Ans : Table showing production possibilities.-:

Country OIL BEEF
SAUDI 500 500
USA 500 200

a) Both Saudi and USA can produce equal amount of oil i.e. 500. No country has absolute advantage in oil. Both stand on equal footing.

Saudi has an absolute advantage over USA in Beef production. (i.e. 500>200)

b) Saudi's opportunity cost in terms of beef = Saudi beef production/Saudi oil production

= 500 / 500

= 1.

c) To check the specialisation areas for the countries , we must construct an opportunity cost table-:

COUNTRY

OPPORTUNITY COST

FOR OIL

OPPORTUNITY COST

FOR BEEF

SAUDI 500/500 = 1 500 / 500 = 1
USA 200 / 500 = 0.4 500/200 = 2.5

The country will specialise in that product whose opportunity cost is low.

So , USA specialises in 'OIL' (because 0.4<1) and SAUDI specialises in'BEEF'(because 1 < 2.5).
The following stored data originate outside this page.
Relaxed structures from a DFT study of P at the Σ5 (001) twist grain boundary in fcc Ir

They can include metastable forms and reference structures, such as a clean host or a free molecule. Learned potentials proposed many of the starting structures, and made any amorphous part.

A periodic cell (139 Ir and 1 P atoms), relaxed in r2SCAN with the first 20 atoms held:
140
Lattice="6.0794 6.0794 0 -6.0794 6.0794 0 -1.2228 -2.4329 27.4378" pbc="T T T"
Ir -0.001 0.001 0.864
Ir -0.001 6.08 0.864
Ir -1.23 2.445 1.172
Ir 1.23 3.635 1.172
Ir -2.444 4.85 1.172
Ir 3.635 4.849 1.172
Ir -3.634 7.31 1.171
Ir 2.445 7.31 1.171
Ir -1.23 8.524 1.172
Ir 1.23 9.714 1.172
Ir -1.815 -0.624 26.271
Ir -0.621 1.839 26.271
Ir -3.026 3.052 26.274
Ir 3.053 3.052 26.274
Ir -5.492 4.243 26.271
Ir 0.587 4.243 26.271
Ir -1.815 5.455 26.271
Ir -0.621 7.919 26.271
Ir -4.259 6.686 26.572
Ir 1.82 6.686 26.572
Ir 0.613 1.811 2.997
Ir -3.032 3.041 3.036
Ir 3.047 3.042 3.037
Ir -0.597 4.27 2.998
Ir -4.258 5.474 2.999
Ir 1.82 5.476 2.999
Ir -1.802 6.687 2.997
Ir 4.278 6.686 2.998
Ir 0.613 7.893 2.998
Ir -0.597 10.35 2.997
Ir 0.017 0.003 4.933
Ir -1.188 2.437 4.931
Ir 1.219 3.65 4.934
Ir -2.419 4.879 4.932
Ir 3.661 4.879 4.934
Ir 0.014 6.084 4.933
Ir -3.629 7.288 4.933
Ir 2.449 7.287 4.933
Ir -1.19 8.518 4.935
Ir 1.22 9.727 4.933
Ir -3.015 3.043 6.848
Ir 0.645 1.827 6.851
Ir 3.061 3.044 6.853
Ir -0.602 4.262 6.852
Ir -4.234 5.461 6.854
Ir 1.841 5.461 6.852
Ir -1.801 6.706 6.853
Ir 4.282 6.707 6.851
Ir 0.645 7.907 6.854
Ir -0.599 10.344 6.854
Ir 0.032 0.012 8.772
Ir -1.173 2.445 8.774
Ir 1.231 3.648 8.777
Ir -2.401 4.876 8.781
Ir 3.672 4.881 8.773
Ir 0.026 6.083 8.772
Ir -3.619 7.288 8.777
Ir 2.467 7.29 8.763
Ir -1.175 8.518 8.773
Ir 1.241 9.736 8.775
Ir -1.778 0.641 10.685
Ir 0.636 1.821 10.723
Ir -3.004 3.044 10.683
Ir 3.064 3.04 10.66
Ir -0.574 4.274 10.721
Ir -4.234 5.477 10.713
Ir 1.839 5.487 10.7
Ir -1.777 6.676 10.701
Ir 0.673 7.896 10.678
Ir -0.554 10.369 10.687
Ir -4.821 3.644 12.549
Ir -2.413 4.85 12.55
Ir 3.684 4.883 12.485
Ir -1.157 8.512 12.473
Ir -1.197 2.45 12.558
Ir 1.276 3.654 12.575
Ir -3.603 7.32 12.577
Ir 2.477 7.305 12.557
Ir 0.026 0 12.866
Ir 0.018 6.097 12.865
P 3.302 3.121 14.032
Ir -3.073 3.021 14.598
Ir -0.61 1.795 14.901
Ir -5.528 4.257 14.902
Ir 0.535 4.261 14.893
Ir 4.201 5.42 14.91
Ir -1.856 5.503 14.903
Ir -4.297 6.655 14.906
Ir 1.767 6.655 14.89
Ir -0.695 7.933 14.913
Ir -2.465 1.209 16.722
Ir 1.202 2.421 16.729
Ir -1.264 3.641 16.722
Ir -3.687 4.848 16.735
Ir 2.377 4.849 16.748
Ir 1.19 8.498 16.73
Ir -0.041 -0.011 16.768
Ir -0.047 6.088 16.762
Ir -2.478 7.295 16.767
Ir -1.246 9.724 16.785
Ir -1.87 -0.607 18.67
Ir -0.646 1.823 18.668
Ir -3.073 3.031 18.662
Ir 3 3.035 18.659
Ir -5.493 4.244 18.677
Ir 0.572 4.24 18.661
Ir -1.861 5.458 18.671
Ir -4.284 6.679 18.676
Ir 1.798 6.686 18.677
Ir -0.632 7.902 18.678
Ir -0.027 -0.012 20.599
Ir -2.445 1.224 20.589
Ir -4.89 2.411 20.59
Ir 1.18 2.419 20.586
Ir -1.247 3.656 20.579
Ir -3.678 4.856 20.585
Ir 2.406 4.86 20.588
Ir -0.023 6.063 20.6
Ir -2.451 7.297 20.588
Ir -1.243 9.729 20.582
Ir -1.841 -0.601 22.51
Ir -0.63 1.811 22.51
Ir -3.069 3.042 22.507
Ir 3.009 3.039 22.5
Ir -5.478 4.248 22.509
Ir 0.601 4.247 22.509
Ir -1.84 5.48 22.511

O -11.647 -4.818 -4.216
O -5.013 -4.797 -4.193
O -13.295 -1.968 -4.222
O -6.66 -1.938 -4.189
O -8.302 0.908 -4.194
O -9.997 -13.378 -4.128
O -11.643 -10.525 -4.111
O -13.305 -7.668 -4.115
O -6.654 -7.646 -4.084
O -8.305 -4.793 -4.08
O -9.949 -1.939 -4.082
O -3.32 -1.918 -4.054
O -11.597 0.909 -4.1
O -4.966 0.935 -4.053
In -11.669 -12.447 -3.13
In -8.352 -12.427 -3.134
In -10.002 -9.578 -3.098
In -6.685 -9.568 -3.083
In -11.65 -6.723 -3.1
In -8.336 -6.711 -3.086
In -13.295 -3.87 -3.098
In -9.98 -3.856 -3.082
In -6.667 -3.841 -3.07
In -3.345 -3.832 -3.054
In -11.626 -1.006 -3.103
In -8.31 -0.992 -3.069
In -4.994 -0.98 -3.057
In -1.676 -0.969 -3.058
In -9.95 1.857 -3.105
In -6.639 1.87 -3.055
In -3.322 1.882 -3.056
In -5.026 -6.697 -3.037
O -11.683 -14.371 -2.132
O -6.717 -11.494 -2.096
O -8.359 -8.631 -2.094
O -10.008 -5.775 -2.093
O -3.374 -5.741 -2.053
O -11.655 -2.913 -2.09
O -5.021 -2.898 -2.064
O -6.668 -0.044 -2.06
O -8.359 -14.342 -2.017
O -10.001 -11.497 -1.985
O -11.653 -8.629 -1.989
O -13.298 -5.773 -1.984
O -6.671 -5.747 -1.954
O -8.314 -2.893 -1.954
O -9.971 -0.034 -1.954
O -5.029 -8.613 -1.945
O -1.675 -2.867 -1.93
O -3.316 -0.015 -1.927
Ga -8.339 -14.329 -0.127
Ga -10.011 -11.49 -0.051
Zn -6.676 -11.466 -0.114
Zn -8.332 -8.617 -0.109
Zn -9.98 -5.763 -0.108
Zn -3.343 -5.734 -0.067
Zn -11.624 -2.91 -0.107
Zn -4.991 -2.88 -0.081
Zn -6.639 -0.027 -0.077
Ga -5.027 -8.613 -0.004
Ga -6.675 -5.754 -0.011
Ga -8.323 -2.9 -0.014
O -8.397 -12.469 0.188
O -10.05 -9.613 0.158
O -11.695 -6.755 0.158
O -5.063 -6.728 0.187
O -6.71 -3.871 0.193
O -8.363 -1.016 0.192
O -1.713 -0.992 0.239
O -9.945 -15.259 0.284
O -6.629 -9.537 0.292
O -8.273 -6.681 0.286
O -9.92 -3.825 0.287
O -3.283 -3.793 0.317
O -11.571 -0.965 0.322
O -4.927 -0.942 0.316
O -6.693 -5.769 2.146
O -8.343 -2.913 2.145
O -8.255 -8.574 2.242
O -9.904 -5.725 2.242
O -4.915 -2.839 2.272
Ga -6.642 -9.538 2.442
Ga -8.292 -6.693 2.432
Ga -9.931 -3.85 2.444
Zn -8.315 -12.347 2.527
Zn -4.984 -6.686 2.52
Zn -6.633 -3.83 2.518
Ga -3.306 -3.816 2.463
O -8.303 -6.699 4.379
In -6.637 -5.736 5.468
O -6.657 -7.64 6.501
Zn -6.628 -7.657 8.459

Therefore , SAUDI will import oil.

d) If the price is settled at 1.5 oil/beef . It means 1.5 is paid for oil and 1 is paid for beef implying that oil is expensive than beef. Since USA specialises in oil and exports it to Saudi , it will generate high income due to higher prices. This will increase their export income and hence USA will gain from trade.